• Work to be completed:
Return every line from the one with "0.321 states/eV per atom |" through the one with "0.258 states/eV per atom |", inclusive, exactly as it appears below.
───── Data provided
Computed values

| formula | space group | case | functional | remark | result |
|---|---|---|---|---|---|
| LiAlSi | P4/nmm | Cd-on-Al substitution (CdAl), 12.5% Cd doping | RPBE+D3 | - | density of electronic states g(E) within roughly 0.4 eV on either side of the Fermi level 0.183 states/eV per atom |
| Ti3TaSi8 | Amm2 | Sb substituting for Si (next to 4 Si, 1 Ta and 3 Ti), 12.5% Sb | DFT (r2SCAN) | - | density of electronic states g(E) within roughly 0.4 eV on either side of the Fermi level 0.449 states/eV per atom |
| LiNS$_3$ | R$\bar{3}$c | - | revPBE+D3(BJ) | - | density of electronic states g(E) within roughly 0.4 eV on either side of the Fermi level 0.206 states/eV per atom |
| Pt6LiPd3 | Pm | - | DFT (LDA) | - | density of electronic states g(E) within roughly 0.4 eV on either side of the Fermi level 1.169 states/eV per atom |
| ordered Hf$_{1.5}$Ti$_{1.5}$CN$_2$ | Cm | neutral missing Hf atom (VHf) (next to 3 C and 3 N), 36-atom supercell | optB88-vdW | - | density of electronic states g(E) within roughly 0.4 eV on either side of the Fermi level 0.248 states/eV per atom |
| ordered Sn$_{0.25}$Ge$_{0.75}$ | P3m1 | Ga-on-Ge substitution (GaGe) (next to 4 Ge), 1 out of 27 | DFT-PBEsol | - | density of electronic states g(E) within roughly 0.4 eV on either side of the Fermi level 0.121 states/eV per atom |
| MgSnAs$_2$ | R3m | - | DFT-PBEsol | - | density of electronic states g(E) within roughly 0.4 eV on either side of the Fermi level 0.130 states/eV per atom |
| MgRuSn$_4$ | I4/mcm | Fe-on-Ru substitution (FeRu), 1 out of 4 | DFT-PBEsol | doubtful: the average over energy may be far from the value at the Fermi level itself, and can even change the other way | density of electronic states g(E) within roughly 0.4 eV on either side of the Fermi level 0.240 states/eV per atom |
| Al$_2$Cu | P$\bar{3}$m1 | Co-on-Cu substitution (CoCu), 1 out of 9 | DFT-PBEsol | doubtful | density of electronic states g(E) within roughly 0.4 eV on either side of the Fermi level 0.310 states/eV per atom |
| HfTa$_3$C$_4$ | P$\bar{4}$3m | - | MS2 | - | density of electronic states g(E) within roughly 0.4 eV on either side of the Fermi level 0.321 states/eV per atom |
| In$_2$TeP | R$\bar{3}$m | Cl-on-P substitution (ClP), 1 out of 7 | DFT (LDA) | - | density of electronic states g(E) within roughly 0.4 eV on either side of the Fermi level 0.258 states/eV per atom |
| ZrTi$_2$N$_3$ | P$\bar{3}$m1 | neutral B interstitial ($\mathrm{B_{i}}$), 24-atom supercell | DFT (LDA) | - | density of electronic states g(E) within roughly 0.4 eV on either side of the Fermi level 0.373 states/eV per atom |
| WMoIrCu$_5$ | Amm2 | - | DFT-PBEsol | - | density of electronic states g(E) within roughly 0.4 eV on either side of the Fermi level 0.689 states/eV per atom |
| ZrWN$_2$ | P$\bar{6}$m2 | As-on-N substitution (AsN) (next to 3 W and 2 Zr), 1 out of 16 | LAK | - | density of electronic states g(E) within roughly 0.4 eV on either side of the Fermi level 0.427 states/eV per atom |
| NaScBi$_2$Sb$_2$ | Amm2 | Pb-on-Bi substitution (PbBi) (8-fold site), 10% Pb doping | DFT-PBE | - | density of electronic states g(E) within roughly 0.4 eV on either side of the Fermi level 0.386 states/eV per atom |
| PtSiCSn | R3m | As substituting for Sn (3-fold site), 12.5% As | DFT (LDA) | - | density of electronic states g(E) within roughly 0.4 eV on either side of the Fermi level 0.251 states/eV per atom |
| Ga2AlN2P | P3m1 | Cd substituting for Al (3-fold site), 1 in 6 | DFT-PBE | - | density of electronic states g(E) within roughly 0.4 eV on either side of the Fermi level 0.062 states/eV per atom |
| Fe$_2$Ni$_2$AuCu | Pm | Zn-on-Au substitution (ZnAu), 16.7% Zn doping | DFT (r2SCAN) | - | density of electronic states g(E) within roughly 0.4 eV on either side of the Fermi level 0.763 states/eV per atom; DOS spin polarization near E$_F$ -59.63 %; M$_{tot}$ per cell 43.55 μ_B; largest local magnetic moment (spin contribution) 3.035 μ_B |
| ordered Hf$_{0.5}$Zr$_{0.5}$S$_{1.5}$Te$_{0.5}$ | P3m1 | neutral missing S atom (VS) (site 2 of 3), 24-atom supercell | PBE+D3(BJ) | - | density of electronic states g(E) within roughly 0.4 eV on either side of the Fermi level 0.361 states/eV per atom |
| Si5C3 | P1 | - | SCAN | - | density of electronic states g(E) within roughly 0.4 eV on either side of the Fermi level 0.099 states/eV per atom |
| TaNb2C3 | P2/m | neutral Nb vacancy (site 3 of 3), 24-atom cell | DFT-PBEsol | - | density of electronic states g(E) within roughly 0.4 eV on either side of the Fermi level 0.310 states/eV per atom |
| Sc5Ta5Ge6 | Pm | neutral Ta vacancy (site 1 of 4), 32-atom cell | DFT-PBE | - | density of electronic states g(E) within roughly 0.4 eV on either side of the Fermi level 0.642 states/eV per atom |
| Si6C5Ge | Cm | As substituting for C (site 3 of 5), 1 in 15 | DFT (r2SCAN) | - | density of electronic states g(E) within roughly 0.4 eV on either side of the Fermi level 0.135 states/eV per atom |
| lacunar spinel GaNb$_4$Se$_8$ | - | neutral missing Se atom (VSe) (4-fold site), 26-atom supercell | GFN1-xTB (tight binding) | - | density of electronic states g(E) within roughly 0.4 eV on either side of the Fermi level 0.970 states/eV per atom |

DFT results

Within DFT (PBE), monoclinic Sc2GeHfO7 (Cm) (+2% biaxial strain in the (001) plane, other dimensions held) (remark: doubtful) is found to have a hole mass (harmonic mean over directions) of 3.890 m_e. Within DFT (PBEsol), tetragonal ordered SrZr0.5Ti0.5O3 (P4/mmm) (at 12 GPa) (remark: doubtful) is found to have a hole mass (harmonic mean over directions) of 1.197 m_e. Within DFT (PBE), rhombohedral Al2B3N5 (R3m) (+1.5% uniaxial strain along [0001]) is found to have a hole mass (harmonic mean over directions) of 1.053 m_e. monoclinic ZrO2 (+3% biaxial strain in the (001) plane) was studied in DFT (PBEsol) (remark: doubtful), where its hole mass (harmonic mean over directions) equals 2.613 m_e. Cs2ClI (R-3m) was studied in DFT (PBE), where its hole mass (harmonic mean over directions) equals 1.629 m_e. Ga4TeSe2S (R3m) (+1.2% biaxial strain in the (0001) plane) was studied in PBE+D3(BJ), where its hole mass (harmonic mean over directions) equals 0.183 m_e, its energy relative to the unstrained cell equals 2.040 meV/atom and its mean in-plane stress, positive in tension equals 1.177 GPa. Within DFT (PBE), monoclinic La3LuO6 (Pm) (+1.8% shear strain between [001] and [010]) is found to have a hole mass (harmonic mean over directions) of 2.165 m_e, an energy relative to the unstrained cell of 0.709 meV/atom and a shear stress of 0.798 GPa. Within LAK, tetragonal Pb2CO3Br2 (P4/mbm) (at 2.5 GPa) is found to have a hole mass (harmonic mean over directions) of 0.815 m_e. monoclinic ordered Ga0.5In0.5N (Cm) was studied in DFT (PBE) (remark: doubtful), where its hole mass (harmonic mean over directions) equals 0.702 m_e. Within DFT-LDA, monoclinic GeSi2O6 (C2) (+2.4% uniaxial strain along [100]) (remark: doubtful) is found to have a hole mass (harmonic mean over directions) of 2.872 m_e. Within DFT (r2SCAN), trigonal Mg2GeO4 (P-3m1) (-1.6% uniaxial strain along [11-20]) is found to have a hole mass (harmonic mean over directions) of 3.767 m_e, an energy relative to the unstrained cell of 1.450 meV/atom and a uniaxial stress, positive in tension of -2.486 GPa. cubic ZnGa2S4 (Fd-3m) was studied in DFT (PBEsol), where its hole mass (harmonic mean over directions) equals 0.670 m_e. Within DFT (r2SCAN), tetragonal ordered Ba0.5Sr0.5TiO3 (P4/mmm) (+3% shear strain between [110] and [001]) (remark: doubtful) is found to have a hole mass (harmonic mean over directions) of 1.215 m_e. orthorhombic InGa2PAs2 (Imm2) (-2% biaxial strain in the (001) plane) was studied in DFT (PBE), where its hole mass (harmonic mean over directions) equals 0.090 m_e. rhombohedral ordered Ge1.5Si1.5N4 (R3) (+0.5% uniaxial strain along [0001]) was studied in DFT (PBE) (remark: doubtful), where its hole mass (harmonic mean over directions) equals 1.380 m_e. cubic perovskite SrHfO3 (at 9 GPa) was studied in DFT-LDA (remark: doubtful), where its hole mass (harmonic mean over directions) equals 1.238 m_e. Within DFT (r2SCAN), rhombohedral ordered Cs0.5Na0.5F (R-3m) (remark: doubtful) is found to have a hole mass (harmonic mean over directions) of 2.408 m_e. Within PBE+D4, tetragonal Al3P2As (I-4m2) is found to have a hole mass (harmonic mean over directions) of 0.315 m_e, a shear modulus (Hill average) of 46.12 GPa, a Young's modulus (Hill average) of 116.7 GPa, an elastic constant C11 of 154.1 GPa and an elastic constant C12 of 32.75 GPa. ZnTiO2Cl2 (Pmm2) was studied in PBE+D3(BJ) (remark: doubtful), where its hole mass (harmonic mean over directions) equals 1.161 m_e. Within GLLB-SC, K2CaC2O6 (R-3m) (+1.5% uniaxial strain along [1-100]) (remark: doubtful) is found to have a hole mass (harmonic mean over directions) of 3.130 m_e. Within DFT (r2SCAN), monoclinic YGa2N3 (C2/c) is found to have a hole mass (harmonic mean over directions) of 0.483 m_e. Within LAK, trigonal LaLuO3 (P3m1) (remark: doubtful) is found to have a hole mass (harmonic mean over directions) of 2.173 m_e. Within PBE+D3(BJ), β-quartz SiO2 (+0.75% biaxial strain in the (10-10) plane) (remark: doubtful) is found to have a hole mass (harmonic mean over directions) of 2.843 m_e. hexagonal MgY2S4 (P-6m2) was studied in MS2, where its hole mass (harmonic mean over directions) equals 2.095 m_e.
──────────
───── Data provided
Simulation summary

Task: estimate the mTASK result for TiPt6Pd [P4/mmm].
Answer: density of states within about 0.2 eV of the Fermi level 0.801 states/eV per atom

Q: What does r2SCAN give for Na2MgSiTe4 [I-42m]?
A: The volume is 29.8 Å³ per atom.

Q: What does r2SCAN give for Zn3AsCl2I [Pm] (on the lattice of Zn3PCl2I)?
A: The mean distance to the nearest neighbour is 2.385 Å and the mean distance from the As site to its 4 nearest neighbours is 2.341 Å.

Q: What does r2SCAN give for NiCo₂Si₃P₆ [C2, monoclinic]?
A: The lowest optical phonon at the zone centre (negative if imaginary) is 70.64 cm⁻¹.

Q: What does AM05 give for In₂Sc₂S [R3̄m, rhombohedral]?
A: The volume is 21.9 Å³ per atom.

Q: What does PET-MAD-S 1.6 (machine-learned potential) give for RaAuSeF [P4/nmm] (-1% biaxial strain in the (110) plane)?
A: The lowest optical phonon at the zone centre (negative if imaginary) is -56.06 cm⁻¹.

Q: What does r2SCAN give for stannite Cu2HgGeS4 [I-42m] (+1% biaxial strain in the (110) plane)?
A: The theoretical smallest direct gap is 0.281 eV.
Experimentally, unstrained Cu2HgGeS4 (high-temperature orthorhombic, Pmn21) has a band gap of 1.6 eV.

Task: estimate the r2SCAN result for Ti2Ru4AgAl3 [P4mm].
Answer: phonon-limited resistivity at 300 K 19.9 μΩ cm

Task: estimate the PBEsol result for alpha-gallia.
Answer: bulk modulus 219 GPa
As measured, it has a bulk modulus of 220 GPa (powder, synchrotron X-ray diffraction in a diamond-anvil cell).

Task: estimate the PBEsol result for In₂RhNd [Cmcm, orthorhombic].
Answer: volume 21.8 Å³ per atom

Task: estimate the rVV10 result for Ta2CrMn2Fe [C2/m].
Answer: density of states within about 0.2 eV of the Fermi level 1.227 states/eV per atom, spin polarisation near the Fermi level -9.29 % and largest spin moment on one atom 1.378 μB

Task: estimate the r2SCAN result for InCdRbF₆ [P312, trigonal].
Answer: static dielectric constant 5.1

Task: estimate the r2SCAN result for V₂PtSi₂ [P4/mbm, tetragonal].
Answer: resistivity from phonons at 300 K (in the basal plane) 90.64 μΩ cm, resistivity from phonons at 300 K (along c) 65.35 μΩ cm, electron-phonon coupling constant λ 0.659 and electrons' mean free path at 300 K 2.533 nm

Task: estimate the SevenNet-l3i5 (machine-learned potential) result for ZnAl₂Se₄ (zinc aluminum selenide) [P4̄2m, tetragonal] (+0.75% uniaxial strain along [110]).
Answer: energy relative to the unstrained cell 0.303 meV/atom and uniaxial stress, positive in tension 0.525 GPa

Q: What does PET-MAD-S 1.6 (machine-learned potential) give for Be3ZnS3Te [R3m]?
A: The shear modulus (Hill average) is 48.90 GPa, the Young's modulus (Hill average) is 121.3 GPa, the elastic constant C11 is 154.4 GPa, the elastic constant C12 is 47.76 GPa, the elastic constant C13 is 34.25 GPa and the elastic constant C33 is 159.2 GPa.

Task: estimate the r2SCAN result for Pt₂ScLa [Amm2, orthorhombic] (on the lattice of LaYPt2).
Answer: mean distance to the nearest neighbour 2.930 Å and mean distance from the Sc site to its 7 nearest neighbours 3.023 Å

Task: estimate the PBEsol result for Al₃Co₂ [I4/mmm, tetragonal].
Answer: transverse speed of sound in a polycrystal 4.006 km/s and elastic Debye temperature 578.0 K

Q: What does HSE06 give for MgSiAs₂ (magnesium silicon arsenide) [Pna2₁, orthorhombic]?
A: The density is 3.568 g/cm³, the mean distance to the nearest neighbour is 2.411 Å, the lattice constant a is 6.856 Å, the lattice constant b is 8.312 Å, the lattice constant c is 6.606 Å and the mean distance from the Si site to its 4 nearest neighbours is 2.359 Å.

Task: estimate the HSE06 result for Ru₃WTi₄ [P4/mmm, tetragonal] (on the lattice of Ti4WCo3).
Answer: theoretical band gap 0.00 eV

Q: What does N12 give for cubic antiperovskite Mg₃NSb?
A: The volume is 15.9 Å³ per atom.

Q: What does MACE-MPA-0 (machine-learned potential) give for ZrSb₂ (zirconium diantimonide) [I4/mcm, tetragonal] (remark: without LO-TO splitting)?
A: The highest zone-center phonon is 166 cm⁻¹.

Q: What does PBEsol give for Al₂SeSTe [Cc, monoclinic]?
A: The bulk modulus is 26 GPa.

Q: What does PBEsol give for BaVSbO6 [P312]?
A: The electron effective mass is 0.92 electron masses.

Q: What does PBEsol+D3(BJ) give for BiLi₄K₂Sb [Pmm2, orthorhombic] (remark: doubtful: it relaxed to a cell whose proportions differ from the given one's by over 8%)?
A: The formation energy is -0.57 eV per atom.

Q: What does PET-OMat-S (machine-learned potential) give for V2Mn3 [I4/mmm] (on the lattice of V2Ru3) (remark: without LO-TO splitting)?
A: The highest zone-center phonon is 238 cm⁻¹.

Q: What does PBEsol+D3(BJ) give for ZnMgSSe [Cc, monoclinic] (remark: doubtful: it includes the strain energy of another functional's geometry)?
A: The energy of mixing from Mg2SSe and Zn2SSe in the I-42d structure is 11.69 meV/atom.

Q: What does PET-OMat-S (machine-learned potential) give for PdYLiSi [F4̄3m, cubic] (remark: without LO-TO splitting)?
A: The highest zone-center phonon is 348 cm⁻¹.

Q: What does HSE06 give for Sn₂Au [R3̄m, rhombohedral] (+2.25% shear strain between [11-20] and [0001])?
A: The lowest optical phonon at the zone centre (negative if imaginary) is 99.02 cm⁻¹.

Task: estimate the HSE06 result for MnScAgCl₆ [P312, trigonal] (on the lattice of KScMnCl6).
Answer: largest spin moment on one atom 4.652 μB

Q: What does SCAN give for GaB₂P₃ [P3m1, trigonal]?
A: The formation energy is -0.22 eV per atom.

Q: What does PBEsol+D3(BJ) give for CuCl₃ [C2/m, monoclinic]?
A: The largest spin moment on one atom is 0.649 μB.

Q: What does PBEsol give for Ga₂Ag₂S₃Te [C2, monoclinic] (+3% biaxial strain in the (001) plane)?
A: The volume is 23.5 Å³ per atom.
──────────
───── Data provided
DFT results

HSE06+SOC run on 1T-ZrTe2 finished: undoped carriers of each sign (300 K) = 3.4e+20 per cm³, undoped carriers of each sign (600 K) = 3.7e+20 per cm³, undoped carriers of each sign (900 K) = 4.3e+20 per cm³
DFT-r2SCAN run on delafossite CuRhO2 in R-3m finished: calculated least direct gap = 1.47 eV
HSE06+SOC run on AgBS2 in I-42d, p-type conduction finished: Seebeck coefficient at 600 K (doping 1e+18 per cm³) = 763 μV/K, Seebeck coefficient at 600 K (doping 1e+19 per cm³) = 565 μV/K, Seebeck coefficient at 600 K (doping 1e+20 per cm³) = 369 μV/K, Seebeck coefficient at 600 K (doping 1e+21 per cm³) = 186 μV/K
──────────
• Answer to the problem:
| HfTa$_3$C$_4$ | P$\bar{4}$3m | - | MS2 | - | density of electronic states g(E) within roughly 0.4 eV on either side of the Fermi level 0.321 states/eV per atom |
| In$_2$TeP | R$\bar{3}$m | Cl-on-P substitution (ClP), 1 out of 7 | DFT (LDA) | - | density of electronic states g(E) within roughly 0.4 eV on either side of the Fermi level 0.258 states/eV per atom |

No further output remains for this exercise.